Any Optimization Suggestion to Get Rid of AddrSpaceCast around PHI

In the following example, for some reasons, the input pointer entering the loop was casted to generic pointer. How can the backend get rid of the
addrspacecast and use local store in the loop?

for.body.lr.ph: ; preds = %entry

%0 = addrspacecast i32 addrspace(3)* %in to i32 addrspace(4)*

br label %for.body

for.body: ; preds = %for.body, %for.body.lr.ph

%i.03 = phi i32 [ 0, %for.body.lr.ph ], [ %inc, %for.body ]

%ptr.02 = phi i32 addrspace(4)* [ %0, %for.body.lr.ph ], [ %add.ptr, %for.body ]

store i32 %i.03, i32 addrspace(4)* %ptr.02, align 4

%add.ptr = getelementptr inbounds i32 addrspace(4)* %ptr.02, i64 4

%inc = add i32 %i.03, 1

%exitcond = icmp eq i32 %inc, %numElems

br i1 %exitcond, label %for.end, label %for.body

for.end: ; preds = %

Thanks;

Changpeng

It's fairly simple to find all of the casts and then walk down the use chains, identifying whether the pointers escape, and if they don't rewrite all of the instructions to use the other address space. I've done this in an (extremely hacky) pass to allow allocas to be in an address space other than 0 (which I'm slowly replacing with much less hacky code).

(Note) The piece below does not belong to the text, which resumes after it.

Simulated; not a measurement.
{"formula": "TbFe6Ge6", "space_group": "Cmcm", "property": "Bader charges", "method": {"name": "r²SCAN, with Bader's analysis of the density", "program": "our DFT code", "known_error": "In our tests on ten compounds of lanthanides with 4f in the core, our DFT code's charge on the lanthanide was 0.03 to 0.08 e higher than VASP's, and no other element's differed by more."}, "notes": ["Sites are numbered by element in the order of the structure's list, and are given only where an element's atoms differ by 0.05 e or more.", "A Bader charge is not an oxidation state: in a salt it's usually smaller, and in an alloy it also counts how the atoms share the space.", "Our own script averages the atoms' charges, and gives any maximum of the density on a bond between two like atoms of a non-metal or metalloid to those atoms.", "Electrons between the atoms, as in an electride, count as an atom's unless the density has a maximum there.", "The remaining notes are on the crystal's structure and ground state.", "Tb is calculated as trivalent, with its 4f electrons held in the core, so their moment and levels are left out. Its PAW file is pslibrary's, regenerated with an added f projector that was set by agreement with VASP.", "r²SCAN puts the magnetic metals Cr, Fe and Co too low in energy beside many of their compounds, so one that has been made can seem unstable, most of all where that element is among its competing phases.", "r²SCAN can give a metal moments that are too large, or that the real one lacks, and can choose the wrong order."], "values": {"mean_charges_e": {"Tb": 1.46, "Fe": 0.15, "Ge": -0.39}, "charges_of_unlike_sites_e": {"Ge1": -0.32, "Ge2": -0.17, "Ge3": -0.5, "Ge4": -0.65, "Ge5": -0.35}, "mean_basin_volumes_Å3": {"Tb": 15.3, "Fe": 11.8, "Ge": 16.6}}, "structure": {"cell": {"a": 8.178, "b": 17.703, "c": 5.129}, "sites": [["Tb", "4c", 0, 0.1275, 0.25], ["Fe", "8d", 0.25, 0.25, 0], ["Fe", "8e", 0.2499, 0, 0], ["Fe", "8g", 0.2495, 0.3751, 0.25], ["Ge", "4c", 0, 0.2955, 0.25], ["Ge", "4c", 0, 0.46, 0.25], ["Ge", "4c", 0, 0.7895, 0.25], ["Ge", "4c", 0, 0.9579, 0.25], ["Ge", "8g", 0.1535, 0.6247, 0.25]], "relaxed_in": "r²SCAN", "starting_structure": "a measured one from the Crystallography Open Database"}, "ground_state": {"method": "r²SCAN", "program": "our DFT code", "energy_above_hull_meV_per_atom": 2, "magnetic_order_without_4f_moments": "antiferromagnetic"}, "run_times": {"this_property": ["Our DFT code, r²SCAN single point with Bader charges (52 atoms, 112 k-points, spin-polarised): 9.9 min on 16 vCPUs (AMD EPYC)."]}}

As I understand it, for your target stores in AS 4 are more expensive than stores in AS 3, but both can refer to the same memory?

David

It’s fairly simple to find all of the casts and then walk down the use chains, identifying whether the pointers escape, and if they don’t rewrite all of the instructions to use the other address space. I’ve done this in an (extremely hacky) pass to allow allocas to be in an address space other than 0 (which I’m slowly replacing with much less hacky code).

But I got lost when a PHI node (as in the test case) is encountered.

As I understand it, for your target stores in AS 4 are more expensive than stores in AS 3, but both can refer to the same memory?

Yes. Load/store in generic address space in expansive. The casts also add a small overhead in address computation.

Thanks;

Changpeng

When a PHI node is encountered, the easiest thing to do is add a second one with the correct type. Keep a list of them and whenever the original phi shows up as a user of something that you're rewriting, add the value that you're visiting to the new PHI. If, at the end, you have any missing entries in the new phi node, then you visit the corresponding predecessor block and insert an address space cast of the value that the old phi expected and add this.

For most things, you can just use replaceUsesOfWith and just walk forward along the use chain of phi nodes ptrtoint-arithmetic-inttoptr sequences, and GEPs.

David